__Task instructions__
From the entries below, output the line with "Ti4SSe5Te2, Pm, -, MACE-MPA-0" and each following line up to and including the line with "SnCo2Li, Fm-3m, -, r2SCAN, -, atomic", exactly as written.

__Study material__
_ _ _ _

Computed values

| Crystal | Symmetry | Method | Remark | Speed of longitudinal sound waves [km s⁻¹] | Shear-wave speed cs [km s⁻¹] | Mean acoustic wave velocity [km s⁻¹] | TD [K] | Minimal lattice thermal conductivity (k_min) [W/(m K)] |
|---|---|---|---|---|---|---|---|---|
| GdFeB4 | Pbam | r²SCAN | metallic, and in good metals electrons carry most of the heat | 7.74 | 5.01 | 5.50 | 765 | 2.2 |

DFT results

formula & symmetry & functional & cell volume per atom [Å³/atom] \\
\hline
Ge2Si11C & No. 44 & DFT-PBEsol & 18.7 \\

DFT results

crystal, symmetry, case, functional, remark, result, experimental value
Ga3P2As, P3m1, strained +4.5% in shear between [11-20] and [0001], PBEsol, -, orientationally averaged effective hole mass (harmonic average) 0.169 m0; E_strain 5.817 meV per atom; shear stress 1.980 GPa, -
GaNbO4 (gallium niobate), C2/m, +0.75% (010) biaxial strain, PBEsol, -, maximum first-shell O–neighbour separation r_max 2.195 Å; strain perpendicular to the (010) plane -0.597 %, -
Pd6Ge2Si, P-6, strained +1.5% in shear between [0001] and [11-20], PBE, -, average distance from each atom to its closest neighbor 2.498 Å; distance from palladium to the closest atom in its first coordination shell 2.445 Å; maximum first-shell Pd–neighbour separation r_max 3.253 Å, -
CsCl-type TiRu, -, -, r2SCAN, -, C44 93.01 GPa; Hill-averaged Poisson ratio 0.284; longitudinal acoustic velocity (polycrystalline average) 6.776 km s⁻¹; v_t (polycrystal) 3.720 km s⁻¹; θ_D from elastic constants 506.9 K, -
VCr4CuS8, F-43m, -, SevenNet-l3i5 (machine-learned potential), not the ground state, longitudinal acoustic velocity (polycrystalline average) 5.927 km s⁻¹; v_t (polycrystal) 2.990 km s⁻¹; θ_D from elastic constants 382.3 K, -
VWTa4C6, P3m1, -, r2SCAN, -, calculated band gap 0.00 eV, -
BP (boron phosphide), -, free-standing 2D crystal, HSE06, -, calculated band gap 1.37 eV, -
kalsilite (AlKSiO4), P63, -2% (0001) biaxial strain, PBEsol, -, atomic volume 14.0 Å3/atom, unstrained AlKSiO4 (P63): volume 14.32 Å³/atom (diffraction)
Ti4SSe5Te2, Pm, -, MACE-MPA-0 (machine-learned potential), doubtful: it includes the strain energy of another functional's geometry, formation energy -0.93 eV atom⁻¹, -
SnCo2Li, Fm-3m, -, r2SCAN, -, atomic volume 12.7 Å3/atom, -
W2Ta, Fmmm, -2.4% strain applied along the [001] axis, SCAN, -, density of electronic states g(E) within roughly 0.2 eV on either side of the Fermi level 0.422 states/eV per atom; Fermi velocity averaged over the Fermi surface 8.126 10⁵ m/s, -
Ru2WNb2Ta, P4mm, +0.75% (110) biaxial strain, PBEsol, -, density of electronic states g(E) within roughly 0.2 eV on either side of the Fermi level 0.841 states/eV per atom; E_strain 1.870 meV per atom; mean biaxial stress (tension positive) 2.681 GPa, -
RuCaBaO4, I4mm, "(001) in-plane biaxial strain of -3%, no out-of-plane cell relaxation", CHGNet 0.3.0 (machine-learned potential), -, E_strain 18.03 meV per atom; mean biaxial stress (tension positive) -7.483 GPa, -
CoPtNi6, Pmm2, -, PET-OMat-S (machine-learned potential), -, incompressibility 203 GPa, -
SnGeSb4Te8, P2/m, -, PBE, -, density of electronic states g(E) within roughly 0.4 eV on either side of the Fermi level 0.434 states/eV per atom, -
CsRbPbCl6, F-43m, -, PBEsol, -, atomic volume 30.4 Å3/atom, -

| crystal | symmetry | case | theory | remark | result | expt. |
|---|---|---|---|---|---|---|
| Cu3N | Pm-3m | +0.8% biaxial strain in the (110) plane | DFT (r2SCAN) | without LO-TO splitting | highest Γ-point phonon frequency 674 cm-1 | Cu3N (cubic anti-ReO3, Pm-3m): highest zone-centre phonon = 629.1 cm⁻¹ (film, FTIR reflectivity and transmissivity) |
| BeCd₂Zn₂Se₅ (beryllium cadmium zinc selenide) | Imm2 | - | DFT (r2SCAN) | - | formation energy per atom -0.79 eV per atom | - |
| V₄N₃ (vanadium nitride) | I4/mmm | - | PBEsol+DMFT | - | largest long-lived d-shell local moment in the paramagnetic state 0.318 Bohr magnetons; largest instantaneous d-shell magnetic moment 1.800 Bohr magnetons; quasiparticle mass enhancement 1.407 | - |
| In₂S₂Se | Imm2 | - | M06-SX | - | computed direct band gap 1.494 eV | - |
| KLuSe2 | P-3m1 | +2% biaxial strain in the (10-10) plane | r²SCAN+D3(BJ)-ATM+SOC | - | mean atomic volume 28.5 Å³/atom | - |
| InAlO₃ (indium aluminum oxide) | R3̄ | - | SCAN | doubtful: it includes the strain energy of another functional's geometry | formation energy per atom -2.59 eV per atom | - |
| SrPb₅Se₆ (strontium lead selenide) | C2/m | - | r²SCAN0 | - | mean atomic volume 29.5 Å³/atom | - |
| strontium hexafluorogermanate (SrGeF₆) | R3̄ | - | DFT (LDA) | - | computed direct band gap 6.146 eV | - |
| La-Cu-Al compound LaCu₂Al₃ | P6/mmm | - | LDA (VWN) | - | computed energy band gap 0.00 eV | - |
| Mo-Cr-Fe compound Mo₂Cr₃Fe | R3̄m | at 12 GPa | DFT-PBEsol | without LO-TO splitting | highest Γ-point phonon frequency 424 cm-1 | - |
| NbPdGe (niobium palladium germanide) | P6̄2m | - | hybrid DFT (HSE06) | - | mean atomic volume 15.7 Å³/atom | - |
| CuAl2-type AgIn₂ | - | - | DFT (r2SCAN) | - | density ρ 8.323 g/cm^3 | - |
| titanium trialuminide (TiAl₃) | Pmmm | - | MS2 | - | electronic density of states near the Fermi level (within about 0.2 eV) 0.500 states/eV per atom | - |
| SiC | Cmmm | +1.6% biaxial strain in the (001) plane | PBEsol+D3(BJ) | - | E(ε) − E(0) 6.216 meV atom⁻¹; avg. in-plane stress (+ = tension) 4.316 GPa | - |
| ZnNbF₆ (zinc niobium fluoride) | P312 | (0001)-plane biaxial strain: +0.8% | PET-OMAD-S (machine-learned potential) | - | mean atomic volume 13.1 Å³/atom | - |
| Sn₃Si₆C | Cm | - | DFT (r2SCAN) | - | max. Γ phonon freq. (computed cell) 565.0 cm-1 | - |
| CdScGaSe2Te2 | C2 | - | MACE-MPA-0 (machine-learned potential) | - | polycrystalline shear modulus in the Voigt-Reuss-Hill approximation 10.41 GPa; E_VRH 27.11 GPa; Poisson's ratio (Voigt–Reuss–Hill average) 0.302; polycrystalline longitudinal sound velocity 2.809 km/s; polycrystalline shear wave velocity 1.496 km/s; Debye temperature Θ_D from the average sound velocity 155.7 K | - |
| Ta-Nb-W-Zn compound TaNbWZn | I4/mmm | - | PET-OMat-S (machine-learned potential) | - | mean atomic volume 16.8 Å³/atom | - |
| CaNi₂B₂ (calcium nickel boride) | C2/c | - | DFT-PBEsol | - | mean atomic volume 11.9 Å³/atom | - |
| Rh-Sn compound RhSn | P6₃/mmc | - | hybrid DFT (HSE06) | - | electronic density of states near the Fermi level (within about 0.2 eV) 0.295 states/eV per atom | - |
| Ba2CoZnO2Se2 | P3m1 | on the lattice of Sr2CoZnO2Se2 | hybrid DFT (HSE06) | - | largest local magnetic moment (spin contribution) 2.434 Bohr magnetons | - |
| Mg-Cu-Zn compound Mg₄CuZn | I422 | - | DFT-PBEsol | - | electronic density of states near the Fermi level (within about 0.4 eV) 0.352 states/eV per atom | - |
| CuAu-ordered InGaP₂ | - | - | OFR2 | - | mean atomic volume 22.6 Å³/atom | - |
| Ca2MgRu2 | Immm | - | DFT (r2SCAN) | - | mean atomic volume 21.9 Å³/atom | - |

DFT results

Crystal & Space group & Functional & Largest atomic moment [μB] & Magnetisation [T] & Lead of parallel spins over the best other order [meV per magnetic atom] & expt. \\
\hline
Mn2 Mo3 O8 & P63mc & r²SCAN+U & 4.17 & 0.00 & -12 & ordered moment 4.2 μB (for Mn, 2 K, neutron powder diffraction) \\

_ _ _ _

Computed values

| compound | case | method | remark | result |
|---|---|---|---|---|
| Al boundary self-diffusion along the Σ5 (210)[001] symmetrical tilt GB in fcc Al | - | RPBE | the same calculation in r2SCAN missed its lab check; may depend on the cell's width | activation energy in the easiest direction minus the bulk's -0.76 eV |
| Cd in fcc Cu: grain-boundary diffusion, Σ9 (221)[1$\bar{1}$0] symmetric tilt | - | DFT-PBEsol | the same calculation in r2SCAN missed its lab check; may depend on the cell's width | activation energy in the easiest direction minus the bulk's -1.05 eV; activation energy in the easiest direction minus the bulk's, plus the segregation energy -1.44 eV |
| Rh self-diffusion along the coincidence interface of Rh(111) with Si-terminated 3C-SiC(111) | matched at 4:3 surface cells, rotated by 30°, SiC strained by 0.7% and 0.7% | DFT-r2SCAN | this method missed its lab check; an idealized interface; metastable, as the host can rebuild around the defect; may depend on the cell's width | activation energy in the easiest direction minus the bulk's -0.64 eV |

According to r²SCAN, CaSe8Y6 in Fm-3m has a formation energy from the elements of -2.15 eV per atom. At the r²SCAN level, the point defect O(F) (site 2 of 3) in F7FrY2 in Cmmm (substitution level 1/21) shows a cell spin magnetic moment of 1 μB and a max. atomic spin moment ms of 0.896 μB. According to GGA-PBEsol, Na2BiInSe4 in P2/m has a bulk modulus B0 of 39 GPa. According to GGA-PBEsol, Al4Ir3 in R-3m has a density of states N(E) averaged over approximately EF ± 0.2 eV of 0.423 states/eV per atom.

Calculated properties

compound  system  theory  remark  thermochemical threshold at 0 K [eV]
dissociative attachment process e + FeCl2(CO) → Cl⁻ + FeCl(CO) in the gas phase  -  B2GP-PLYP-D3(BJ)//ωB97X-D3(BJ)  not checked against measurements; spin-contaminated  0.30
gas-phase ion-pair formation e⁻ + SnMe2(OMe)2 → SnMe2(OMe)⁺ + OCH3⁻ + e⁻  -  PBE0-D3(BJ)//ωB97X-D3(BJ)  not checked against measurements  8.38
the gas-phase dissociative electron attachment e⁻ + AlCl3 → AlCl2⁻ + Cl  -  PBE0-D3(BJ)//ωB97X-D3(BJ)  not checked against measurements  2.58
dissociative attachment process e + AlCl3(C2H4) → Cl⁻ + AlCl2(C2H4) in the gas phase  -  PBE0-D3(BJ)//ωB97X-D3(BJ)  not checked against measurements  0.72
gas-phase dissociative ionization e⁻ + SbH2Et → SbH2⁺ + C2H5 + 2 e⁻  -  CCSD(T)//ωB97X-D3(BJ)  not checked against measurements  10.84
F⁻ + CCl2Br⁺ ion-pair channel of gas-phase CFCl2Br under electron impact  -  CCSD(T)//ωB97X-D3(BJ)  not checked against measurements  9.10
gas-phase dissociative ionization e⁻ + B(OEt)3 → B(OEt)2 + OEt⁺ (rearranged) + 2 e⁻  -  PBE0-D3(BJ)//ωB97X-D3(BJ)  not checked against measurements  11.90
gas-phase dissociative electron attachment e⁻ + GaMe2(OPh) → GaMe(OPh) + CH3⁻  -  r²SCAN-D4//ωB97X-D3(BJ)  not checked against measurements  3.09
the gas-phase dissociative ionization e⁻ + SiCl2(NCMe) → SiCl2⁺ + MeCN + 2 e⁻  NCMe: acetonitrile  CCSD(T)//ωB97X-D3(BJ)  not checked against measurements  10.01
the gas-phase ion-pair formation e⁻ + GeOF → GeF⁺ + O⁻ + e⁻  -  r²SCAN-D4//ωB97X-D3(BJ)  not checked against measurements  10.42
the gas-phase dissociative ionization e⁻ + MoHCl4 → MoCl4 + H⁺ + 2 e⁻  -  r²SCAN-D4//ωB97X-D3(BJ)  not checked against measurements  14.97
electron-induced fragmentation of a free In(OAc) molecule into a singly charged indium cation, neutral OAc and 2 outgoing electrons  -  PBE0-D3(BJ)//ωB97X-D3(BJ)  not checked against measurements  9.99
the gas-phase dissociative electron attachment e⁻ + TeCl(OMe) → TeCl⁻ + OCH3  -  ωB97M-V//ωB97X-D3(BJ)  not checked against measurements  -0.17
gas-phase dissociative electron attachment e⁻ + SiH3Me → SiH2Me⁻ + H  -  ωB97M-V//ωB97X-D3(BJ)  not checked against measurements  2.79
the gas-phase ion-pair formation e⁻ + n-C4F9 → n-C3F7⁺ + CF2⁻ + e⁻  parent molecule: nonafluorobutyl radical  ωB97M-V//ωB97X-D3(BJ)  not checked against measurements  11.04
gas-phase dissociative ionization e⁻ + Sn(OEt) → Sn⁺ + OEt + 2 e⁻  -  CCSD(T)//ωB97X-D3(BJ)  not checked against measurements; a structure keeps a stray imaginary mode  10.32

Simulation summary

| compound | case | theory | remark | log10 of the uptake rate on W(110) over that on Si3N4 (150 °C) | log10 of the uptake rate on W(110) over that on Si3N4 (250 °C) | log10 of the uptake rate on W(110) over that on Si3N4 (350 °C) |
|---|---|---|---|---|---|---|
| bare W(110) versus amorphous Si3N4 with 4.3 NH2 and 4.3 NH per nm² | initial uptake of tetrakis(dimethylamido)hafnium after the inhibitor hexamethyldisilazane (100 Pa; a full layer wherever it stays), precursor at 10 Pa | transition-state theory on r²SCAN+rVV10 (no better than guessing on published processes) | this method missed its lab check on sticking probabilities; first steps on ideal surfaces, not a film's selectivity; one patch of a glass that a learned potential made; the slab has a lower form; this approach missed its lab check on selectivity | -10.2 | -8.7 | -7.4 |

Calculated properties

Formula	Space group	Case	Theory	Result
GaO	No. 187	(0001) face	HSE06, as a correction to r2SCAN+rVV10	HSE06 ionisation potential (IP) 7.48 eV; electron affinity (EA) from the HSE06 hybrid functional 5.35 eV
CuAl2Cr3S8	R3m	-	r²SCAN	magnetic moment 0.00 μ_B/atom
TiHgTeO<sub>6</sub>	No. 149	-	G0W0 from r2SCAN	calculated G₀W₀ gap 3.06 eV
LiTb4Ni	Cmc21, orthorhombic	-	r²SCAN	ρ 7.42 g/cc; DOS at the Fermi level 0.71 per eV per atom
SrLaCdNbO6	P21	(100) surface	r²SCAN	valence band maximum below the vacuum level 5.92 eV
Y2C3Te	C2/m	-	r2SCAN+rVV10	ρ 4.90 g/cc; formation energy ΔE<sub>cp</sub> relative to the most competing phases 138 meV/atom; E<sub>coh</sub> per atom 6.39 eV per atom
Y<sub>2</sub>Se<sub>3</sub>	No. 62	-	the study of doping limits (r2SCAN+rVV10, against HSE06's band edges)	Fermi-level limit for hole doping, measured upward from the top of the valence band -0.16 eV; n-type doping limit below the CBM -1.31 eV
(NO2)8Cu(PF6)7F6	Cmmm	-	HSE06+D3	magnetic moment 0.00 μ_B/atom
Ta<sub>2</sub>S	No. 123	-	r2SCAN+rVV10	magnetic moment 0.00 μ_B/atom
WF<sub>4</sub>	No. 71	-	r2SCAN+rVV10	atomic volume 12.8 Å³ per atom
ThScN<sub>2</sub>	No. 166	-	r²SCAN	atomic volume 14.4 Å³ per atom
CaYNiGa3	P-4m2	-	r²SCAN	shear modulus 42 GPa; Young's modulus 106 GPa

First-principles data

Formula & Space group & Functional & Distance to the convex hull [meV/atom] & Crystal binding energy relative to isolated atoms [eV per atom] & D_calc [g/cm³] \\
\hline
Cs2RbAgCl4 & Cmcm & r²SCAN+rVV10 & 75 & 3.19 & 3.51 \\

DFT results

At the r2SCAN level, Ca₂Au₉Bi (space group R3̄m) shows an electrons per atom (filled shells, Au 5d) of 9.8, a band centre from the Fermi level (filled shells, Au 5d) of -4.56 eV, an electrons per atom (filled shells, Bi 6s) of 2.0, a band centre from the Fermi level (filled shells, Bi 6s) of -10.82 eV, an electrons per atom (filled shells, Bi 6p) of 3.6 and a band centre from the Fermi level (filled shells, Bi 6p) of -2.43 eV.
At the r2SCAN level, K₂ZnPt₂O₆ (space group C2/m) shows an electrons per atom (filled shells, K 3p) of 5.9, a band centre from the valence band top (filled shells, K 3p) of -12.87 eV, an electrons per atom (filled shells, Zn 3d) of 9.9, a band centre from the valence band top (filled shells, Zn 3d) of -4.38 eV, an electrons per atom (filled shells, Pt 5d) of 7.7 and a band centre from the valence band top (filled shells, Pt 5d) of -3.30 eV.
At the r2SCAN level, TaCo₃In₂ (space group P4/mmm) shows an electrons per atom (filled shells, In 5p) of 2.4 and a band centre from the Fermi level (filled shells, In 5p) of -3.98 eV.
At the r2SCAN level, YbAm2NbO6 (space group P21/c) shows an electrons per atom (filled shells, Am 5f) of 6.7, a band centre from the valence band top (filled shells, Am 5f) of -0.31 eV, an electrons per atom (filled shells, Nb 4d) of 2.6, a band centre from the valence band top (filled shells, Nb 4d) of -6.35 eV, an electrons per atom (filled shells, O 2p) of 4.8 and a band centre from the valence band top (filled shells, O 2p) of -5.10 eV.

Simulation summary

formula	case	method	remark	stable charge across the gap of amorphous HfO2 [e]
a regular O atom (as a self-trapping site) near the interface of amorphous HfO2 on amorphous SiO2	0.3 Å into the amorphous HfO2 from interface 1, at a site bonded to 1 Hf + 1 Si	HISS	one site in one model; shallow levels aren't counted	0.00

_ _ _ _

__Response to this exercise__
Ti4SSe5Te2, Pm, -, MACE-MPA-0 (machine-learned potential), doubtful: it includes the strain energy of another functional's geometry, formation energy -0.93 eV atom⁻¹, -
SnCo2Li, Fm-3m, -, r2SCAN, -, atomic volume 12.7 Å3/atom, -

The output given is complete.